I prefer a broad definition, and believe that an organisation’s go to market model ought to embrace all the elements that enable them to identify, engage with, persuade, and profitably satisfy a growing customer base.

From this perspective, a successful go-to-market model needs to go far beyond defining sales channels and establishing pricing policies – it has to capture the essence of how a company chooses to do business, and help to align the entire organisation behind this.

12 Key Questions

With that in mind, I’d like to share 12 key questions that I have found very useful in encouraging clients to think though some of the most important elements of their go-to-market model. I hope that you might find them similarly helpful:

  1. What are the common characteristics of your most valuable customers and prospects?
  2. What are the most significant issues you enable your prospects to address?
  3. What are the common trends and trigger events that might cause your prospects to start searching for solutions?
  4. How and why do your prospects choose to buy, and what are the key stages in their decision making process?
  5. What terms would your prospects use to describe what they are looking for when they search for solutions?
  6. What are your prospect’s most significant alternative options for solving their identified issues?
  7. What key business benefits will your prospects enjoy as a result of implementing a solution to the issue they have identified?
  8. What unique advantage does your solution offer over other options available to your prospect?
  9. What are the most effective ways of connecting with your most valuable prospects and generating qualified sales opportunities?
  10. How do you intend to systematically convert qualified sales opportunities into customers?
  11. Which people, and which organisations, are most influential in shaping your prospect’s thinking – and influencing their buying behaviour?
  12. What are the key measures, metrics and goals you are going to use to measure the success of your go-to-market model?
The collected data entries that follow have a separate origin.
DFT results

r²SCAN predicts that Bi2GeO5 [Pnma] has a b-axis hole effective mass of 0.57 m_e and an a-axis hole effective mass of 2.3 m_e.

HSE gives Ni5SnS2 [I4/mmm, No. 139] a maximum absolute local magnetic moment on Ni (atomic-sphere integration) of 0.77 μB and a maximum absolute local magnetic moment on S (atomic-sphere integration) of 0.11 μB.

r2SCAN+rVV10 predicts that RbTlSe [P21/m] has an average Rb Bader charge of 0.78 e, an average Tl Bader charge of 0.32 e and an average Se Bader charge of -1.10 e.

r²SCAN predicts that the 119Sn Mössbauer spectrum of Y3PdPt2Sn3 [P-62m] has a δIS (Sn, rel. to CaSnO3 or SnO2) of 1.67 mm/s, a nuclear quadrupole splitting of Sn of -0.73 mm/s, an EFG Vzz (Sn) of 8.82 ×10²¹ V/m² and a η of the EFG at Sn of 0.08.

r²SCAN gives Ba4YCuW2O12 [P4/mmm, No. 123] an EFG Vzz (Ba) of -1.51 ×10²¹ V/m², a η of the EFG at Ba of 0.03, a Ba quadrupolar coupling constant CQ (absolute value) of 8.60 MHz, a max. NQR freq. (Ba) of 4.30 MHz, an EFG Vzz (Y) of 0.98 ×10²¹ V/m² and a η of the EFG at Y of 0.00.

r2SCAN+rVV10 gives ordered K0.5Li0.5Se [I-42d, No. 122] a mean atoms-in-molecules (AIM) basin volume for K of 23.8 Å³, a mean atoms-in-molecules (AIM) basin volume for Li of 3.7 Å³ and a mean atoms-in-molecules (AIM) basin volume for Se of 42.3 Å³.

r2SCAN+U gives CrReO4 [C2/m, No. 12] a worst-axis resistivity scaling figure of merit ρ0 × λ of 321 ×10⁻¹⁶ Ω m².

r2SCAN+rVV10 gives C13H10Br2N2O [C2/c] a N 2p orbital occupancy per atom of 3.8, a VBM-referenced center of mass of the occupied N 2p partial DOS of -5.91 eV, a Br 4p orbital occupancy per atom of 5.0 and a VBM-referenced center of mass of the occupied Br 4p partial DOS of -2.44 eV.

r²SCAN gives Ta4GaC3 [P63/mmc] an average imaginary part of the interband relative permittivity (800–2500 nm) of 21.

r2SCAN+rVV10 predicts that Ba2ZrSeS3 [Immm, No. 71] has a stiffness matrix element C11 of 123 GPa, a stiffness matrix element C12 of 21.0 GPa, a stiffness matrix element C13 of 37.3 GPa, a stiffness matrix element C22 of 121 GPa, a stiffness matrix element C23 of 27.7 GPa and a stiffness matrix element C33 of 118 GPa.

r²SCAN predicts that SrAu2Si2 [I4/mmm, No. 139] has a hyperbolic bandwidth of 0.00 eV and an average imaginary part of the interband relative permittivity (800–2500 nm) of 23.

r²SCAN gives AcIr3Ge2 [P6/mmm] a reflection dip wavelength λ_dip of 420 nm and a reflectance at the dip of 37 %.

HSE predicts that C10H13BrN2O4 [P21, No. 4] has a theoretical smallest direct gap of 3.12 eV and a theoretical band gap with SOC of 3.04 eV.

r2SCAN+rVV10 gives USCl9 [P212121, No. 19] a U 6d orbital occupancy per atom of 2.5, a U 5f orbital occupancy per atom of 2.7, a VBM-referenced center of mass of the occupied U 5f partial DOS of -1.28 eV, a S 3p orbital occupancy per atom of 2.6, a VBM-referenced center of mass of the occupied S 3p partial DOS of -7.06 eV and a Cl 3p orbital occupancy per atom of 5.1.

r²SCAN gives CaLaSn [I4/mmm] a solar energy absorption of an opaque layer of 53 %, a VLT (10 nm film) of 30 %, a hyperbolic bandwidth of 0.00 eV and an average imaginary part of the interband relative permittivity (800–2500 nm) of 17.

r2SCAN+U gives Sr3CoFe2O9 [C2/m] an average Sr Bader charge of 1.64 e, an average Co Bader charge of 1.75 e, an average Fe Bader charge of 1.96 e and an average O Bader charge of -1.18 e.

There’s a logical sequence to these questions: without a shared understanding of what an ideal customer looks like, and without anticipating the issues that will cause them to act, it’s hard to establish a repeatable, scalable and predictable sales and marketing machine.

Download Our Latest Guide

If you’d like to learn more, I encourage you to read our latest guide to building an effective go-to-market model, which expands on each of 12 questions – you can download a copy here.

Republished with author's permission from original post.

Bob Apollo
Bob Apollo is the CEO of UK-based Inflexion-Point Strategy Partners, the B2B sales performance improvement specialists. Following a varied corporate career, Bob now works with a rapidly expanding client base of B2B-focused growth-phase technology companies, helping them to implement systematic sales processes that drive predictable revenue growth.

2 COMMENTS

  1. Bob: this is a great list of questions. Still, I searched for the word ‘strategy’ among them, and I think there is room for opportunity . . . By understanding and connecting with a prospect’s strategic need, a vendor’s solution has staying power. By contrast, many salespeople stay in the “pain point” weeds, which are often ephemeral, at best.

    Strategic needs are more enduring, and projects are less likely to become “unplugged,” or lost to no decision.

    You started on that idea with question #8, “What unique advantage does your solution offer over other options available to your prospect?”, but it went in a different direction.

    I suggest adding, “What strategic advantage or capabilities does your solution offer/provide to your prospect? Is your product/service mission-critical in order for them to achieve their business objectives? More important, does your prospect agree with that assessment right now? ” to round out the list.

    This requires putting “pain–feature/capabilities–benefit” aside for the moment, and thinking about consequences and impact to the prospect’s strategic goals. It’s longer-term, more abstract, and harder to uncover the information, but from a sales perspective, connecting to a prospect’s strategic needs are way more solid than addressing operational need alone.

  2. Great point, Andrew. When I work with clients I try and dissect needs and classify them according to their impact on a prospect’s buying decisions.

    In short, I believe interesting needs can get you considered. Important needs can get you evaluated, but only business-critical/strategic needs are likely to get you bought.

    That doesn’t mean that marketing to interesting or important needs is a bad idea; just that you need to either connect those needs to something that is business critical or recognise that your chances of winning are slim.

    To your other point, I think that sales people would do well to explore the consequences of inaction whenever they uncover a pain. They need to understand how that pain relates to a business-critical goal, who else is affected if it isn’t resolved, and what would happen if the issue isn’t addressed.

    All to often, the answer to the latter is “the business would carry on pretty much as today” – and that probably isn’t the answer the sales person should be looking for.